No system is a closed system. In simple terms, the more CO2 you have in the lower atmosphere, the more difficult it is for that energy to escape. The energy will eventually escape, it’s just that it takes longer. I don’t think you actually understand thermodynamics. As to water, water vapor as a global percentage of atmospheric constituents is relatively constant, so no, water is not the cause of increased trapping of thermal radiation. There is no evidence that solar output variations, which are very minor in how much energy reaches the Earth, plays any great role.

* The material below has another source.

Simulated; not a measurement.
{"formula": "KSi2P3", "space_group": "C2/c", "property": "formation and cohesive energy", "units": {"formation energy": "eV per atom", "cohesive energy": "eV per atom"}, "notes": ["The measured volume is a single paper's, mostly at room temperature, and other papers' can differ from it by 1 or 2%.", "These energies are for 0 K, without zero-point motion, and without spin–orbit coupling unless their method names it.", "The starting structure is a measured one from the Crystallography Open Database, with 48 atoms in the primitive cell.", "A method without structure_from relaxed the crystal itself. Its time sums all of its runs on this crystal, with any search of magnetic orders. A method with structure_from starts from that ground state, whose runs its time leaves out, and so does one with relaxed_again_from, which then relaxes the crystal by its own method. Runs on elements and free atoms, which many crystals share, are mostly left out too. Machines differ, so like runs' times can differ severalfold. K-points are counted before symmetry."], "calculated": {"the local density approximation": [{"method": "LDA", "program": "our DFT code", "notes": ["Its PAW files were made for PBE, and in tests two programs' LDA formation energies typically differed by 0.01 eV per atom, and by 0.02 in oxides."], "values": {"formation energy": -0.375}, "volume_above_measured_percent": -4.2, "vCPU_hours": 0.51, "longest_run": "Our DFT code, LDA single point with band energies (48 atoms, 24 k-points, bands at 48 k-points): 28 s on 16 vCPUs (AMD EPYC)"}], "GGAs": [{"method": "AM05", "program": "VASP 6.6.1", "values": {"formation energy": -0.359}, "volume_above_measured_percent": 0.3}, {"method": "BLYP", "program": "our DFT code", "values": {"formation energy": -0.387}, "volume_above_measured_percent": 8.0, "vCPU_hours": 0.92, "longest_run": "Our DFT code, BLYP relaxation (48 atoms, 48 k-points, 4 steps): 77 s on 16 vCPUs (Intel Xeon)"}, {"method": "PBE", "program": "VASP 6.6.1", "values": {"formation energy": -0.374}, "volume_above_measured_percent": 2.8}, {"method": "PBE", "program": "our DFT code", "values": {"formation energy": -0.374}, "volume_above_measured_percent": 2.8, "vCPU_hours": 0.81, "longest_run": "Our DFT code, PBE single point with band energies (48 atoms, 15 k-points, bands at 41 k-points): 70 s on 16 vCPUs (AMD EPYC)"}, {"method": "PBEsol", "program": "our DFT code", "values": {"formation energy": -0.363}, "volume_above_measured_percent": -0.9, "vCPU_hours": 0.65, "longest_run": "Our DFT code, PBEsol single point (48 atoms, 48 k-points): 33 s on 16 vCPUs (Intel Xeon)"}, {"method": "PBEsol", "program": "VASP 6.6.1", "values": {"formation energy": -0.362}, "volume_above_measured_percent": -0.9}, {"method": "revPBE", "program": "our DFT code", "values": {"formation energy": -0.361}, "volume_above_measured_percent": 5.9, "vCPU_hours": 1.0, "longest_run": "Our DFT code, revPBE relaxation (48 atoms, 15 k-points, 6 steps): 38 s on 16 vCPUs (Intel Xeon)"}, {"method": "RPBE", "program": "our DFT code", "values": {"formation energy": -0.358}, "volume_above_measured_percent": 6.8, "vCPU_hours": 0.92, "longest_run": "Our DFT code, RPBE relaxation (48 atoms, 15 k-points, 6 steps): 40 s on 16 vCPUs (Intel Xeon)"}], "GGAs with dispersion forces": [{"method": "BEEF-vdW", "program": "VASP 6.6.1", "values": {"formation energy": -0.389}, "volume_above_measured_percent": 3.0}, {"method": "optB86b-vdW", "program": "VASP 6.6.1", "values": {"formation energy": -0.385}, "volume_above_measured_percent": 0.1}, {"method": "optB88-vdW", "program": "VASP 6.6.1", "values": {"formation energy": -0.402}, "volume_above_measured_percent": 1.1}, {"method": "PBE+D3", "program": "our DFT code", "values": {"formation energy": -0.382}, "volume_above_measured_percent": -2.0, "vCPU_hours": 0.54, "longest_run": "Our DFT code, PBE+D3 single point with band energies (48 atoms, 15 k-points, bands at 26 k-points): 37 s on 16 vCPUs (Intel Xeon)"}, {"method": "rev-vdW-DF2", "program": "VASP 6.6.1", "values": {"formation energy": -0.376}, "volume_above_measured_percent": 0.1}, {"method": "revPBE+D3", "program": "our DFT code", "values": {"formation energy": -0.369}, "volume_above_measured_percent": -3.5, "vCPU_hours": 0.54, "longest_run": "Our DFT code, revPBE+D3 single point (48 atoms, 15 k-points, spin-polarised): 25 s on 16 vCPUs (Intel Xeon)"}, {"method": "rVV10", "program": "VASP 6.6.1", "values": {"formation energy": -0.381}, "volume_above_measured_percent": 2.1}, {"method": "vdW-DF-cx", "program": "VASP 6.6.1", "values": {"formation energy": -0.372}, "volume_above_measured_percent": -0.4}, {"method": "vdW-DF2", "program": "VASP 6.6.1", "values": {"formation energy": -0.402}, "volume_above_measured_percent": 6.9}, {"method": "vdW-DF3-opt2", "program": "VASP 6.6.1", "values": {"formation energy": -0.375}, "volume_above_measured_percent": -0.5}], "meta-GGAs": [{"method": "LAK", "program": "VASP 6.6.1", "values": {"formation energy": -0.448}, "volume_above_measured_percent": 1.6}, {"method": "MS2", "program": "VASP 6.6.1", "values": {"formation energy": -0.405}, "volume_above_measured_percent": 0.4}, {"method": "revTPSS", "program": "VASP 6.6.1", "notes": ["In our tests this functional took one or more elements, which it isn't run on, to energies that seem too low by over 0.1 eV per atom. A compound could do the same."], "values": {"formation energy": -0.39}, "volume_above_measured_percent": 0.9}, {"method": "r²SCAN", "program": "our DFT code", "values": {"formation energy": -0.443, "cohesive energy": 3.83}, "volume_above_measured_percent": 0.8, "vCPU_hours": 0.7, "longest_run": "Our DFT code, r²SCAN single point with band energies (48 atoms, 15 k-points, bands at 41 k-points): 49 s on 16 vCPUs (AMD EPYC)"}, {"method": "r²SCAN", "program": "VASP 6.6.1", "values": {"formation energy": -0.443, "cohesive energy": 3.84}, "volume_above_measured_percent": 0.7}, {"method": "r²SCAN+D3", "program": "our DFT code", "values": {"formation energy": -0.451}, "volume_above_measured_percent": -1.4, "vCPU_hours": 0.54, "longest_run": "Our DFT code, r²SCAN+D3 single point with band energies (48 atoms, 15 k-points, bands at 35 k-points): 27 s on 16 vCPUs (AMD EPYC)"}, {"method": "r²SCAN+D4", "program": "our DFT code", "values": {"formation energy": -0.434}, "volume_above_measured_percent": -0.5, "vCPU_hours": 0.85, "longest_run": "Our DFT code, r²SCAN+D4 single point with band energies (48 atoms, 15 k-points, bands at 35 k-points): 87 s on 16 vCPUs (Intel Xeon)"}, {"method": "r²SCAN+rVV10", "program": "our DFT code", "values": {"formation energy": -0.442, "cohesive energy": 3.97}, "volume_above_measured_percent": -0.6, "vCPU_hours": 0.69, "longest_run": "Our DFT code, r²SCAN+rVV10 single point with band energies (48 atoms, 15 k-points, bands at 35 k-points): 52 s on 16 vCPUs (Intel Xeon)"}, {"method": "r²SCAN-L", "program": "VASP 6.6.1", "notes": ["In our tests this functional took one or more elements, which it isn't run on, to energies that seem too low by over 0.1 eV per atom. A compound could do the same."], "values": {"formation energy": -0.412}, "volume_above_measured_percent": 0.0}, {"method": "SCAN", "program": "VASP 6.6.1", "values": {"formation energy": -0.443}, "volume_above_measured_percent": 0.1}], "hybrid functionals": [{"method": "B3LYP", "program": "our DFT code", "values": {"formation energy": -0.427}, "volume_above_measured_percent": 5.1, "vCPU_hours": 3.0, "longest_run": "Our DFT code, B3LYP relaxation (48 atoms, 9 k-points, 6 steps): 2.4 min on 32 vCPUs (AMD EPYC)"}, {"method": "HSE06", "program": "our DFT code", "values": {"formation energy": -0.407}, "volume_above_measured_percent": 1.2, "vCPU_hours": 3.5, "longest_run": "Our DFT code, HSE06 relaxation (48 atoms, 9 k-points, 5 steps): 3.4 min on 32 vCPUs (Intel Xeon)"}, {"method": "HSE06", "program": "VASP 6.6.1", "values": {"formation energy": -0.413}, "volume_above_measured_percent": 0.8}, {"method": "HSE06+D3", "program": "our DFT code", "values": {"formation energy": -0.432}, "volume_above_measured_percent": -4.2, "vCPU_hours": 1.7, "longest_run": "Our DFT code, HSE06+D3 relaxation (48 atoms, 9 k-points, 6 steps): 72 s on 32 vCPUs (AMD EPYC)"}, {"method": "HSEsol", "program": "our DFT code", "values": {"formation energy": -0.404}, "volume_above_measured_percent": -1.3, "vCPU_hours": 8.2, "longest_run": "Our DFT code, HSEsol relaxation (48 atoms, 9 k-points, 5 steps): 11 min on 32 vCPUs (AMD EPYC)"}, {"method": "PBE0", "program": "our DFT code", "values": {"formation energy": -0.412}, "volume_above_measured_percent": 1.1, "vCPU_hours": 2.3, "longest_run": "Our DFT code, PBE0 relaxation (48 atoms, 9 k-points, 5 steps): 2.1 min on 32 vCPUs (AMD EPYC)"}, {"method": "r²SCAN0", "program": "our DFT code", "values": {"formation energy": -0.456}, "volume_above_measured_percent": 0.1, "vCPU_hours": 2.2, "longest_run": "Our DFT code, r²SCAN0 relaxation (48 atoms, 9 k-points, 5 steps): 1.9 min on 32 vCPUs (AMD EPYC)"}, {"method": "r²SCANh", "program": "our DFT code", "values": {"formation energy": -0.449}, "volume_above_measured_percent": 0.6, "vCPU_hours": 2.2, "longest_run": "Our DFT code, r²SCANh relaxation (48 atoms, 9 k-points, 4 steps): 1.8 min on 32 vCPUs (Intel Xeon)"}]}, "without_a_value": [{"methods": ["r²SCAN in ABINIT"], "why": "It gave no result. Our own script stopped ABINIT's run of band energies, because its log had been silent for 30 minutes. But ABINIT logs only the first k-point of such a run, so it was probably still working. That is listed as an error, though the stop was ours."}, {"methods": ["OFR2 in VASP"], "why": "Our set-up doesn't run it."}], "notes_on_the_results": {"notes_on_several_methods": [{"methods": "all", "note": "Its formation energy is from bcc K (space group Im-3m), Si (space group Fd-3m) and black P (space group Cmce; measured enthalpies usually start from red P or else from white P, which lies higher)."}]}}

I think you grossly overestimate it, and greatly underestimate the trillions of dollars that the fossil fuel industry represents. As to you claim that scientists only get funding if they investigate AGW, that’s like saying cosmologists only get money if they investigate Big Bang cosmology. Since AGW is completely non-controversial in the climatology community, it is as much a feature of climatology as Big Bang cosmology is a feature of cosmology, General Relativity and quantum mechanics is a common feature of physics.
Look, think of the atmosphere as a big tub. Let’s imagine you fill that tub half way with water. You have 2/3s" hose feeding the tub, and an equal size hose draining the tub. Providing the volume entering the tub is the same as the volume leaving the tub, you have the equivalent of thermodynamic equilibrium.
Now, let’s imagine you replace the drain hose with a 1/2" drain hose, and yet the hose feeding into the tub remains a 2/3"s inch hose. This is disequilibrium. So what will happen to the volume of water in the tub?